Red states
The term red states describes those U.S. states that vote for the Republican Party in presidential elections, the only national elections held in the United States.
File:2000-election map.jpg
Map of results by state of U.S. presidential election, 2000.
The origin of the term is from television newscasts that reveal on presidential election night which party's candidate has carried which states in the U.S. Electoral College usually through a map of the country with the states projected to go to one party or another (Republican or Democratic) lit up in one primary color or another - specifically red or blue. Originally, the color assignments alternated every four years. In the hotly-contested election of 2000, it was the Republicans' turn for red and the Democrats' turn for blue; and because the resulting map for that year (shown at right) revealed that support for each party followed a sharply defined geographical pattern, it has since become customary to refer to the Republican-leaning states as red states and the Democratic strongholds as blue states.
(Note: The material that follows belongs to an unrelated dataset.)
"Ta", "Ta", "Ta", "Cr", "Cr", "Cr", "Cr", "Cr", "Cr", "Ta", "Ta", "Ta", "Ta"], "cartesian_positions_angstrom": [[2.191, 8.15, -15.562], [4.086, 6.804, -15.566], [0.201, 9.546, -15.548], [6.035, 5.401, -15.535], [-5.182, 4.974, -15.272], [-1.325, 2.229, -15.267], [-4.866, 7.287, -15.003], [-2.856, 5.877, -14.975], [-0.974, 4.524, -14.948], [0.966, 3.166, -14.947], [3.517, 4.377, -14.421], [-0.338, 7.128, -14.32], [0.497, 0.719, -13.856], [-3.331, 3.406, -13.808], [2.52, 6.732, -13.669], [-1.498, 9.512, -13.64], [0.984, 4.935, -13.436], [-2.993, 7.623, -13.314], [-4.561, 5.897, -13.085], [1.491, 9.12, -13.031], [-0.718, 2.966, -12.916], [5.334, 6.276, -12.906], [2.113, 2.692, -12.324], [-1.797, 5.478, -12.316], [4.268, 4.049, -11.955], [-0.293, 10.42, -11.807], [0.957, 6.694, -11.743], [-1.175, 8.112, -11.632], [-4.083, 4.377, -11.507], [3.381, 7.547, -11.431], [0.356, 4.278, -11.3], [5.635, 6.939, -9.874], [1.93, 1.6, -9.859], [-1.842, 6.865, -9.657], [4.026, 5.229, -9.719], [-0.05, 0.292, -9.636], [-3.94, 5.684, -9.577], [2.083, 6.676, -9.512], [0.025, 5.456, -9.325], [-2.042, 2.719, -7.828], [1.947, 2.701, -7.774], [1.965, 8.275, -7.726], [-1.869, 8.228, -7.69], [0.024, 9.643, -7.832], [-3.874, 4.194, -7.741], [3.905, 4.023, -7.717], [-0.035, 3.982, -7.582], [-3.866, 5.49, -5.766], [1.937, 6.851, -5.826], [0.0, 0.0, -5.812], [-1.91, 6.834, -5.796], [0.008, 5.472, -5.75], [-1.95, 1.368, -5.858], [3.873, 5.467, -5.806], [1.937, 1.361, -5.816], [-1.935, 8.208, -3.869], [-3.869, 4.104, -3.869], [1.935, 2.736, -3.869], [0.0, 9.576, -3.869], [1.935, 8.208, -3.869], [0.0, 4.104, -3.869], [-1.935, 2.736, -3.869], [3.869, 4.104, -3.869], [-7.738, 5.472, -1.935], [-1.935, 6.84, -1.935], [3.869, 5.472, -1.935], [1.935, 1.368, -1.935], [-3.869, 5.472, -1.935], [1.935, 6.84, -1.935], [0.0, 5.472, -1.935], [-1.935, 1.368, -1.935], [1.935, 2.736, 0.0], [0.0, 9.576, 0.0], [-1.935, 2.736, 0.0], [3.869, 4.104, 0.0], [-1.935, 8.208, 0.0], [-3.869, 4.104, 0.0], [1.935, 8.208, 0.0], [0.0, 4.104, 0.0], [3.869, 5.472, 1.935], [1.935, 1.368, 1.935], [0.0, 5.472, 1.935], [-1.935, 1.368, 1.935], [-7.738, 5.472, 1.935], [-1.935, 6.84, 1.935], [-3.869, 5.472, 1.935], [1.935, 6.84, 1.935], [-1.935, 2.736, 3.869], [3.869, 4.104, 3.869], [1.935, 8.208, 3.869], [0.0, 4.104, 3.869], [1.935, 2.736, 3.869], [0.0, 9.576, 3.869], [-1.935, 8.208, 3.869], [-3.869, 4.104, 3.869], [-0.002, 5.457, 5.809], [-1.945, 1.366, 5.81], [-3.87, 5.461, 5.814], [1.928, 6.831, 5.781], [3.866, 5.474, 5.77], [-5.806, 6.826, 5.815], [-0.01, -0.0, 5.81], [-1.927, 6.825, 5.803], [3.881, 4.061, 7.671], [-0.012, 4.066, 7.761], [-3.887, 4.108, 7.792], [-0.008, 9.607, 7.794], [1.9, 8.234, 7.663], [-1.945, 2.732, 7.732], [-1.91, 8.188, 7.72], [1.932, 2.708, 7.747], [3.892, 5.532, 9.48], [1.86, 6.704, 9.474], [-0.082, 5.368, 9.73], [-3.889, 5.492, 9.74], [5.841, 6.835, 9.68], [-1.933, 6.839, 9.683], [0.045, 10.94, 9.784], [-5.804, 6.896, 9.763], [1.801, 8.015, 11.329], [3.896, 4.263, 11.427], [-1.939, 8.317, 11.537], [-3.988, 3.97, 11.622], [1.947, 2.957, 11.61], [-1.971, 2.657, 11.647], [0.062, 9.595, 11.78], [-0.215, 4.288, 11.891], [-2.635, 6.951, 13.271], [3.734, 5.57, 13.349], [1.584, 6.909, 13.476], [1.869, 9.342, 13.615], [0.352, 2.468, 13.693], [5.818, 6.727, 13.77], [-3.14, 4.494, 13.846], [-5.653, 6.252, 14.252], [-0.626, 5.757, 14.338], [3.115, 3.114, 14.457], [-1.745, 8.397, 14.951], [-0.114, 10.682, 15.038], [2.048, 5.462, 15.196], [3.725, 7.732, 15.256], [-3.5, 6.466, 15.422], [0.423, 3.816, 15.621], [-4.977, 4.626, 15.781], [-1.21, 2.031, 15.848], [0.861, 7.974, 15.866], [4.791, 5.211, 15.923], [-2.218, 4.342, 16.529], [1.619, 1.613, 16.583], [-3.454, 8.223, 17.005], [-1.53, 6.888, 17.028], [2.399, 4.125, 17.129], [0.355, 5.563, 17.144], [-1.179, 9.165, 17.338], [2.688, 6.428, 17.406], [1.126, 10.087, 17.663], [6.916, 5.994, 17.698], [3.019, 8.74, 17.706], [5.022, 7.336, 17.728], [-4.024, 5.835, 18.246], [-0.166, 3.105, 18.322], [0.6, 7.656, 18.864], [4.484, 4.902, 18.885], [-1.223, 5.482, 18.968], [2.66, 2.745, 18.964], [-6.658, 6.37, 19.296], [-2.794, 3.65, 19.302],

The red states tend to fall in The South, parts of the Great Plains and the "Lower Midwest" (the Midwest excluding the Upper Midwest, and rural Western regions of the country, with the Northeast and Pacific Coast being blue states.
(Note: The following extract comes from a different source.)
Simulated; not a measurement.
{"series": "Ions by the loss of F from BrFₙ, in the gas", "what_changes": "the number of F ligands, n", "about": "These values are gathered from the members' own records, and the series may have further members that aren't given here. A pair of members is compared in the methods that have both. The methods disagree on it if two put it in opposite orders, each by more than any stated margin, and it's otherwise too close to tell if one is within that margin. Signs are counted likewise. A percentage is null where the mean size is within the margin. Agreement between methods doesn't show that they're right.", "quantities": [{"quantity": "the threshold at 0 K of dissociative attachment, with the electron on what is lost, in eV", "methods_and_checks": ["A threshold is the least energy that an electron has to bring for the parts at rest, with no barrier or resonance calculated, and a negative one means that the step gives out energy. Single points in PySCF, in a triple-zeta basis with diffuse functions (quadruple zeta for CCSD(T)), on ωB97X-D3(BJ) structures, with a shared spin–orbit shift and, unless the value is vertical, zero-point energy. A member may never have been made. Thresholds of attachment aren't checked against measurements."], "members": [{"member": "e⁻ + BrF → Br + F⁻", "ωB97M-V": -0.85, "PBE0-D3(BJ)": -0.76, "r²SCAN-D4": -0.75, "B2GP-PLYP-D3(BJ)": -0.96, "CCSD(T)": -0.85}, {"member": "e⁻ + BrF2 → BrF + F⁻", "ωB97M-V": -2.07, "PBE0-D3(BJ)": -1.79, "r²SCAN-D4": -1.57, "B2GP-PLYP-D3(BJ)": -2.1, "CCSD(T)": -2.19}, {"member": "e⁻ + BrF3 → BrF2 + F⁻", "ωB97M-V": -1.0, "PBE0-D3(BJ)": -0.97, "r²SCAN-D4": -0.96, "B2GP-PLYP-D3(BJ)": -1.12, "CCSD(T)": -0.95}, {"member": "e⁻ + BrF4 → BrF3 + F⁻", "ωB97M-V": -2.27, "PBE0-D3(BJ)": -1.97, "r²SCAN-D4": -1.68, "B2GP-PLYP-D3(BJ)": -2.32, "CCSD(T)": -2.35}, {"member": "e⁻ + BrF5 → BrF4 + F⁻", "ωB97M-V": -0.94, "PBE0-D3(BJ)": -0.96, "r²SCAN-D4": -0.92, "B2GP-PLYP-D3(BJ)": -1.06, "CCSD(T)": -0.82}], "agreement": {"margin": 0.05, "all methods": {"on_each_member's_sign": {"agree": 5, "disagree": 0}, "on_each_pair's_order": {"agree": 8, "disagree": 0, "too_close_to_tell": 2}}, "PBE0-D3(BJ) against ωB97M-V": {"on_each_member's_sign": {"agree": 5, "disagree": 0}, "on_each_pair's_order": {"agree": 9, "disagree": 0, "too_close_to_tell": 1}, "mean_difference": 0.136, "mean_absolute_difference_as_percent_of_the_mean_size": 10.1, "mean_absolute_difference_in_changes_between_members_as_percent_of_their_mean_size": 22.4}, "r²SCAN-D4 against ωB97M-V": {"on_each_member's_sign": {"agree": 5, "disagree": 0}, "on_each_pair's_order": {"agree": 9, "disagree": 0, "too_close_to_tell": 1}, "mean_difference": 0.25, "mean_absolute_difference_as_percent_of_the_mean_size": 17.5, "mean_absolute_difference_in_changes_between_members_as_percent_of_their_mean_size": 40.3}, "B2GP-PLYP-D3(BJ) against ωB97M-V": {"on_each_member's_sign": {"agree": 5, "disagree": 0}, "on_each_pair's_order": {"agree": 10, "disagree": 0}, "mean_difference": -0.086, "mean_absolute_difference_as_percent_of_the_mean_size": 6.0, "mean_absolute_difference_in_changes_between_members_as_percent_of_their_mean_size": 6.3}, "CCSD(T) against ωB97M-V": {"on_each_member's_sign": {"agree": 5, "disagree": 0}, "on_each_pair's_order": {"agree": 9, "disagree": 0, "too_close_to_tell": 1}, "mean_difference": -0.006, "mean_absolute_difference_as_percent_of_the_mean_size": 5.2, "mean_absolute_difference_in_changes_between_members_as_percent_of_their_mean_size": 15.4}}}, {"quantity": "the threshold at 0 K of dissociative ionisation, in eV", "methods_and_checks": ["A threshold is the least energy that an electron has to bring for the parts at rest, with no barrier or resonance calculated, and a negative one means that the step gives out energy. Single points in PySCF, in a triple-zeta basis with diffuse functions (quadruple zeta for CCSD(T)), on ωB97X-D3(BJ) structures, with a shared spin–orbit shift and, unless the value is vertical, zero-point energy. A member may never have been made. The check that follows covers only the members that are marked as within it. On 16 measured thresholds of dissociative ionisation (of halomethanes, three hydrides and three carbonyls), ωB97M-V is off by a mean of 0.25 eV (2.1%), which passes the limit of 3% that was set beforehand, as do its trends."], "members": [{"member": "e⁻ + BrF → Br⁺ + F + 2 e⁻", "ωB97M-V": 14.2, "PBE0-D3(BJ)": 14.21, "r²SCAN-D4": 14.35, "B2GP-PLYP-D3(BJ)": 14.06, "CCSD(T)": 14.17}, {"member": "e⁻ + BrF2 → BrF⁺ + F + 2 e⁻", "ωB97M-V": 12.85, "PBE0-D3(BJ)": 13.0, "r²SCAN-D4": 13.25, "B2GP-PLYP-D3(BJ)": 12.86, "CCSD(T)": 12.81}, {"member": "e⁻ + BrF3 → BrF2⁺ + F + 2 e⁻", "ωB97M-V": 12.82, "PBE0-D3(BJ)": 12.89, "r²SCAN-D4": 13.09, "B2GP-PLYP-D3(BJ)": 12.83, "CCSD(T)": 12.81}, {"member": "e⁻ + BrF4 → BrF3⁺ + F + 2 e⁻", "ωB97M-V": 13.06, "PBE0-D3(BJ)": 13.12, "r²SCAN-D4": 13.32, "B2GP-PLYP-D3(BJ)": 13.11, "CCSD(T)": 13.06}, {"member": "e⁻ + BrF5 → BrF4⁺ + F + 2 e⁻", "ωB97M-V": 13.18, "PBE0-D3(BJ)": 13.18, "r²SCAN-D4": 13.36, "B2GP-PLYP-D3(BJ)": 13.19, "CCSD(T)": 13.18}], "agreement": {"margin": 0.05, "all methods": {"on_each_member's_sign": {"agree": 5, "disagree": 0}, "on_each_pair's_order": {"agree": 8, "disagree": 0, "too_close_to_tell": 2}}, "PBE0-D3(BJ) against ωB97M-V": {"on_each_member's_sign": {"agree": 5, "disagree": 0}, "on_each_pair's_order": {"agree": 9, "disagree": 0, "too_close_to_tell": 1}, "mean_difference": 0.058, "mean_absolute_difference_as_percent_of_the_mean_size": 0.4, "mean_absolute_difference_in_changes_between_members_as_percent_of_their_mean_size": 11.7}, "r²SCAN-D4 against ωB97M-V": {"on_each_member's_sign": {"agree": 5, "disagree": 0}, "on_each_pair's_order": {"agree": 8, "disagree": 0, "too_close_to_tell": 2}, "mean_difference": 0.252, "mean_absolute_difference_as_percent_of_the_mean_size": 1.9, "mean_absolute_difference_in_changes_between_members_as_percent_of_their_mean_size": 19.1}, "B2GP-PLYP-D3(BJ) against ωB97M-V": {"on_each_member's_sign": {"agree": 5, "disagree": 0}, "on_each_pair's_order": {"agree": 9, "disagree": 0, "too_close_to_tell": 1}, "mean_difference": -0.012, "mean_absolute_difference_as_percent_of_the_mean_size": 0.3, "mean_absolute_difference_in_changes_between_members_as_percent_of_their_mean_size": 12.3}, "CCSD(T) against ωB97M-V": {"on_each_member's_sign": {"agree": 5, "disagree": 0}, "on_each_pair's_order": {"agree": 9, "disagree": 0, "too_close_to_tell": 1}, "mean_difference": -0.016, "mean_absolute_difference_as_percent_of_the_mean_size": 0.1, "mean_absolute_difference_in_changes_between_members_as_percent_of_their_mean_size": 3.6}}}, {"quantity": "the threshold at 0 K of dissociative attachment, with the electron on what remains, in eV", "methods_and_checks": ["A threshold is the least energy that an electron has to bring for the parts at rest, with no barrier or resonance calculated, and a negative one means that the step gives out energy. Single points in PySCF, in a triple-zeta basis with diffuse functions (quadruple zeta for CCSD(T)), on ωB97X-D3(BJ) structures, with a shared spin–orbit shift and, unless the value is vertical, zero-point energy. A member may never have been made. Thresholds of attachment aren't checked against measurements."], "members": [{"member": "e⁻ + BrF → Br⁻ + F", "ωB97M-V": -0.74, "PBE0-D3(BJ)": -0.8, "r²SCAN-D4": -0.79, "B2GP-PLYP-D3(BJ)": -0.84, "CCSD(T)": -0.77}, {"member": "e⁻ + BrF2 → BrF⁻ + F", "ωB97M-V": -1.08, "PBE0-D3(BJ)": -1.02, "r²SCAN-D4": -0.89, "B2GP-PLYP-D3(BJ)": -1.1, "CCSD(T)": -1.04}, {"member": "e⁻ + BrF3 → BrF2⁻ + F", "ωB97M-V": -2.17, "PBE0-D3(BJ)": -2.13, "r²SCAN-D4": -1.98, "B2GP-PLYP-D3(BJ)": -2.32, "CCSD(T)": -2.2}, {"member": "e⁻ + BrF4 → BrF3⁻ + F", "ωB97M-V": -2.23, "PBE0-D3(BJ)": -2.12, "r²SCAN-D4": -1.84, "B2GP-PLYP-D3(BJ)": -2.25, "CCSD(T)": -2.15}, {"member": "e⁻ + BrF5 → BrF4⁻ + F", "ωB97M-V": -2.9, "PBE0-D3(BJ)": -2.89, "r²SCAN-D4": -2.68, "B2GP-PLYP-D3(BJ)": -3.15, "CCSD(T)": -2.87}], "agreement": {"margin": 0.05, "all methods": {"on_each_member's_sign": {"agree": 5, "disagree": 0}, "on_each_pair's_order": {"agree": 9, "disagree": 1}}, "PBE0-D3(BJ) against ωB97M-V": {"on_each_member's_sign": {"agree": 5, "disagree": 0}, "on_each_pair's_order": {"agree": 9, "disagree": 0, "too_close_to_tell": 1}, "mean_difference": 0.032, "mean_absolute_difference_as_percent_of_the_mean_size": 3.1, "mean_absolute_difference_in_changes_between_members_as_percent_of_their_mean_size": 7.1}, "r²SCAN-D4 against ωB97M-V": {"on_each_member's_sign": {"agree": 5, "disagree": 0}, "on_each_pair's_order": {"agree": 9, "disagree": 1}, "mean_difference": 0.188, "mean_absolute_difference_as_percent_of_the_mean_size": 11.4, "mean_absolute_difference_in_changes_between_members_as_percent_of_their_mean_size": 16.6}, "B2GP-PLYP-D3(BJ) against ωB97M-V": {"on_each_member's_sign": {"agree": 5, "disagree": 0}, "on_each_pair's_order": {"agree": 9, "disagree": 1}, "mean_difference": -0.108, "mean_absolute_difference_as_percent_of_the_mean_size": 5.9, "mean_absolute_difference_in_changes_between_members_as_percent_of_their_mean_size": 10.8}, "CCSD(T) against ωB97M-V": {"on_each_member's_sign": {"agree": 5, "disagree": 0}, "on_each_pair's_order": {"agree": 9, "disagree": 0, "too_close_to_tell": 1}, "mean_difference": 0.018, "mean_absolute_difference_as_percent_of_the_mean_size": 2.3, "mean_absolute_difference_in_changes_between_members_as_percent_of_their_mean_size": 5.3}}}]}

Solid red states are Alaska, Idaho, Indiana, Kansas, Nebraska, Oklahoma, South Dakota, Utah, Virginia and Wyoming, which have not voted for a Democrat presidential candidate since 1964. Other strong red states include Alabama, Mississippi, North Carolina, North Dakota, South Carolina and Texas, which have not voted Democrat since 1976.
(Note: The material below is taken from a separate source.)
8.89, 0.52], "O42": [6.67, 15.31, 3.55], "O43": [10.18, 0.83, 12.66], "O44": [6.18, 3.08, 9.66], "O45": [8.02, 11.68, 11.45], "O46": [12.71, 5.19, 3.24], "O47": [3.74, 9.72, 8.36], "O48": [10.08, 10.51, 5.04], "O49": [8.19, 8.41, 5.53], "O50": [3.61, -0.27, 5.23], "O51": [4.93, 5.98, 10.16], "O52": [11.24, 11.61, 2.31], "O53": [4.13, 9.05, 5.65], "O54": [0.99, 9.72, 8.24], "O55": [7.79, 3.27, 0.75], "O56": [0.81, 8.76, 5.38], "O57": [8.37, 9.17, 1.33], "O58": [9.26, 3.05, 3.93], "O59": [9.66, 4.15, 6.99], "O60": [2.84, 3.67, 8.86], "O61": [6.36, 1.2, 6.61], "O62": [0.34, 0.31, 9.21], "O63": [3.15, 6.08, 5.79], "O64": [12.26, -0.14, 5.5], "O65": [0.18, 1.83, 3.12], "O66": [6.65, 5.93, 0.74], "O67": [6.82, 10.91, 8.23], "O68": [5.76, 1.3, 12.34], "O69": [12.46, 2.97, 6.36], "O70": [11.65, 3.73, 9.54], "O71": [9.92, 6.11, 3.69], "O72": [10.47, 8.05, 7.76], "O73": [12.19, 3.25, 0.33], "O74": [6.25, 5.93, 3.83], "O75": [5.4, -0.7, 2.39], "O76": [9.75, 11.13, 8.1], "O77": [3.37, 2.08, 2.91], "O78": [2.57, 8.07, 10.4], "O79": [2.37, 11.26, 1.96], "O80": [3.37, 2.91, 5.96], "O81": [1.17, 6.3, 8.57], "O82": [11.95, 6.03, 6.03], "O83": [6.0, 8.74, 3.21], "O84": [3.52, 5.35, 2.78], "O85": [7.18, 8.46, 10.69], "O86": [1.92, 6.2, 12.65], "O87": [3.96, 0.41, 8.9], "O88": [8.23, 12.45, 3.33], "O89": [9.57, 5.42, 0.74], "O90": [2.79, 8.46, 2.81], "O91": [9.47, 1.61, 9.86], "O92": [2.41, 12.83, 11.41], "O93": [6.44, 10.93, 5.06], "O94": [6.06, 4.38, 6.74], "O95": [6.32, 7.57, 7.95], "O96": [8.83, 6.16, 9.56], "O97": [11.71, 8.67, 2.54], "O98": [3.4, 3.55, 11.76], "O99": [4.47, 8.76, 0.38], "O100": [9.95, 9.49, 10.46], "O101": [0.57, 10.22, 11.31], "O102": [11.13, 7.52, 11.95], "O103": [4.73, -1.43, 11.38], "O104": [9.4, 1.2, 6.42], "Pt105": [6.69, 5.4, 8.74]}}, "gap_in_hse06_ev": 4.92, "gap_in_r2scan_ev": 3.86, "levels": [{"charges": "+1/0", "above_valence_edge_in_hse06_ev": 1.13, "below_conduction_edge_in_hse06_ev": 3.8, "above_valence_edge_in_r2scan_ev": 0.56}, {"charges": "0/−1", "above_valence_edge_in_hse06_ev": 1.78, "below_conduction_edge_in_hse06_ev": 3.14, "above_valence_edge_in_r2scan_ev": 1.15}, {"charges": "−1/−2", "above_valence_edge_in_hse06_ev": 3.13, "below_conduction_edge_in_hse06_ev": 1.8, "above_valence_edge_in_r2scan_ev": 2.24}, {"charges": "−2/−3", "above_valence_edge_in_hse06_ev": 2.15, "below_conduction_edge_in_hse06_ev": 2.77, "above_valence_edge_in_r2scan_ev": 1.42}, {"charges": "−1/−3", "above_valence_edge_in_hse06_ev": 2.64, "below_conduction_edge_in_hse06_ev": 2.28, "above_valence_edge_in_r2scan_ev": 1.83}], "vertical_levels": [{"from_charge": "+1", "to_charge": "0", "above_valence_edge_in_hse06_ev": 2.14, "below_conduction_edge_in_hse06_ev": 2.78}, {"from_charge": "0", "to_charge": "+1", "above_valence_edge_in_hse06_ev": 0.17, "below_conduction_edge_in_hse06_ev": 4.75}, {"from_charge": "0", "to_charge": "−1", "above_valence_edge_in_hse06_ev": 2.75, "below_conduction_edge_in_hse06_ev": 2.17}, {"from_charge": "−1", "to_charge": "0", "above_valence_edge_in_hse06_ev": 0.8, "below_conduction_edge_in_hse06_ev": 4.12}, {"from_charge": "−2", "to_charge": "−1", "above_valence_edge_in_hse06_ev": 0.48, "below_conduction_edge_in_hse06_ev": 4.44}, {"from_charge": "−2", "to_charge": "−3", "above_valence_edge_in_hse06_ev": 3.31, "below_conduction_edge_in_hse06_ev": 1.61}, {"from_charge": "−3", "to_charge": "−2", "above_valence_edge_in_hse06_ev": 0.99, "below_conduction_edge_in_hse06_ev": 3.94}], "u_by_charge_in_hse06_ev": {"0": 0.65, "−1": 1.35, "−2": -0.98}, "states_in_hse06": [{"charge": "+1", "unpaired_electrons": 2, "carriers": "on or beside the defect", "lowest_of_the_charges_tried_at_fermi_levels": "below 1.13 eV", "formation_energy_in_r2scan_ev": 7.0, "correction_included_in_hse06_ev": 0.06, "bonds_of_the_added_Pt": "O at 1.86, O at 1.86, O at 1.96, O at 1.99 Å", "atoms_with_most_spin": [{"atom": "Pt105", "spin": 0.97}, {"atom": "O94", "spin": 0.44, "from_the_added_atom_angstrom": 1.9, "bonds": "Pt at 1.86, La at 2.61, La at 2.77, La at 3.08, La at 3.10 Å"}, {"atom": "O51", "spin": 0.38, "from_the_added_atom_angstrom": 1.9, "bonds": "Pt at 1.86, La at 2.56, La at 2.59, La at 2.76 Å"}], "other_minima": [{"uncorrected_energy_over_this_in_hse06_ev": 0.62, "unpaired_electrons": 0}], "unpaired_electrons_tried_in_either_method": [0, 2, 4], "starts": {"HSE06": 2, "r²SCAN": 18}, "largest_force_ev_per_angstrom": 0.028, "relaxed_positions_of_atoms_that_moved_over_0.15_angstrom": {"La1": [8.28, 11.91, 6.68], "La2": [6.01, -0.31, 10.41], "La3": [2.46, 11.28, 9.64], "La4": [4.07, 10.19, 3.55], "La5": [5.9, 3.6, 11.59], "La6": [10.85, 12.11, 10.12], "La7": [7.93, 4.71, 2.62], "La10": [10.2, 7.55, 5.27], "La11": [8.77, 9.1, 8.97], "La12": [3.72, 0.65, 1.2], "La13": [8.34, 6.83, 11.83], "La14": [5.87, 7.31, 5.54], "La16": [4.62, 2.33, 7.85], "La17": [1.64, 6.75, 4.05], "La18": [10.92, 2.22, 7.97], "La19": [7.92, 3.17, 5.99], "La20": [10.11, 10.43, 0.7], "La21": [12.19, 8.47, 10.21], "La22": [5.82, 0.68, 4.34], "La24": [6.28, 10.07, 0.65], "La25": [4.92, 11.01, 6.84], "La26": [12.65, 10.29, 3.67], "La27": [10.2, 3.27, 11.57], "La28": [4.82, 6.95, 1.94], "La30": [8.0, 9.86, 3.76], "La31": [2.57, 8.14, 7.22], "La33": [1.85, 3.93, 1.47], "La34": [11.26, 6.75, 1.67], "La35": [10.85, 5.85, 8.3], "La36": [7.71, 1.08, 1.26], "La39": [-0.38, 10.27, 6.63], "La40": [4.42, 4.1, 4.24], "La41": [2.14, 9.42, 0.45], "O43": [10.18, 0.34, 12.69], "O44": [6.15, 3.58, 9.23], "O45": [7.82, 11.37, 11.68], "O46": [12.47, 5.32, 3.1], "O48": [9.78, 10.66, 5.19], "O49": [7.93, 8.16, 5.41], "O51": [5.15, 5.87, 10.22], "O54": [0.99, 9.72, 8.41], "O55": [7.9, 3.27, 0.65], "O56": [1.12, 8.79, 5.51], "O57": [8.4, 8.98, 1.32], "O58": [9.17, 2.95, 4.02], "O61": [6.42, 1.34, 6.62], "O62": [0.53, 0.51, 9.16], "O64": [12.23, -0.33, 5.5], "O65": [0.05, 1.74, 3.21], "O66": [6.42, 5.78, 0.74], "O67": [6.89, 10.74, 8.26], "O68": [5.81, 1.3, 12.15], "O71": [9.63, 5.84, 3.76], "O72": [10.48, 8.25, 7.58], "O73": [11.99, 2.99, 0.28], "O74": [6.0, 5.83, 3.74], "O75": [5.19, -0.69, 2.45], "O76": [9.86, 11.21, 8.21], "O77": [3.22, 2.27, 2.91], "O83": [5.85, 8.83, 3.02], "O84": [3.24, 5.42, 2.7], "O86": [1.26, 5.4, 12.19], "O87": [4.12, 0.33, 8.89], "O88": [8.23, 12.3, 3.03], "O89": [9.49, 5.62, 0.73], "O90": [2.52, 8.53, 2.66], "O91": [9.67, 1.73, 9.93], "O92": [2.55, 13.03, 11.44], "O93": [6.62, 11.04, 5.13], "O94": [6.06, 4.83, 6.77], "O95": [5.2, 7.18, 7.9], "O96": [9.68, 6.89, 9.97], "O97": [11.47, 8.27, 3.5], "O98": [3.58, 3.71, 11.78], "O99": [4.43, 8.62, 0.32], "O100": [10.28, 9.76, 10.56], "O101": [0.81, 10.7, 11.27], "O102": [12.06, 8.46, 12.63], "O103": [4.49, -1.59, 11.48], "Pt105": [5.7, 5.38, 8.5]}}, {"charge": "0", "unpaired_electrons": 1, "carriers": "on or beside the defect", "lowest_of_the_charges_tried_at_fermi_levels": "above 1.13 eV and below 1.78 eV", "formation_energy_in_r2scan_ev": 7.56, "bonds_of_the_added_Pt": "O at 1.96, O at 1.97, O at 1.98, O at 1.98 Å", "atoms_with_most_spin": [{"atom": "Pt105", "spin": 0.58}, {"atom": "O94", "spin": 0.13, "from_the_added_atom_angstrom": 2.0, "bonds": "Pt at 1.97, La at 2.48, La at 2.62, La at 2.97, La at 3.03 Å"}], "unpaired_electrons_tried_in_either_method": [1, 3], "starts": {"HSE06": 1, "r²SCAN": 15}, "largest_force_ev_per_angstrom": 0.032, "relaxed_positions_of_atoms_that_moved_over_0.15_angstrom": {"La1": [8.31, 11.92, 6.67], "La2": [6.02, -0.3, 10.4], "La3": [2.5, 11.27, 9.65], "La5": [5.88, 3.65, 11.57], "La6": [10.88, 12.12, 10.12], "La7": [7.93, 4.72, 2.62], "La10": [10.2, 7.57, 5.27], "La11": [8.8, 9.13, 8.97], "La12": [3.74, 0.68, 1.19], "La13": [8.33, 6.84, 11.82], "La14": [5.89, 7.19, 5.65], "La17": [1.65, 6.76, 4.04], "La18": [10.93, 2.23, 7.97], "La19": [7.89, 3.23, 6.01], "La20": [10.12, 10.45, 0.7], "La21": [12.22, 8.46, 10.22], "La22": [5.84, 0.68, 4.33], "La24": [6.29, 10.09, 0.65], "La25": [4.95, 11.0, 6.85], "La26": [12.66, 10.3, 3.66], "La27": [10.22, 3.29, 11.57], "La28": [4.84, 6.97, 1.95], "La30": [8.0, 9.83, 3.77], "La31": [2.61, 8.12, 7.23], "La33": [1.86, 3.95, 1.47], "La34": [11.28, 6.77, 1.66], "La35": [10.87, 5.86, 8.3], "La36": [7.72, 1.1, 1.24], "La39": [-0.35, 10.27, 6.63],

Using the morphology advocated by Joel Garreau in his 1981 book The Nine Nations of North America and modified in a later book by James Patterson and Peter Kim - The Day America Told the Truth - the "moral regions" (from Patterson and Kim's schematic) of the New South, Old Dixie and Marlboro Country are thought to be solidly in the "red" column, as is the southern portion of the Granary (the "blue" regions being New England, Metropolis, the Pac Rim and the northern half of the Granary, with the remaining two regions - the Rust Belt and L.A.-Mex - being seen as evenly divided in their political sympathies).
Red states have several demographic differences from blue states, thus the term now has cultural implications as well, implying a conservative region or a more conservative type of American. The most typical is that the majority of red states tend to be more rural with agriculture being one of the most important industries. Red states also tend to be poorer and have fewer college graduates, but send far more members to join the U.S. military. Red states tend to be more actively religious and more overwhelmingly Christian.
The distinction between the two is far from clear cut, however. Minorities in all states tend to vote Democratic. Many states are divided, such as Pennsylvania which is quite conservative in the interior, but liberal around the urban centers of Pittsburgh and Philadelphia.
It should be noted that not all media outlets follow this standard. According to Federal Review's web site, the trend has been towards the use of blue for the incumbent and red for the challenger.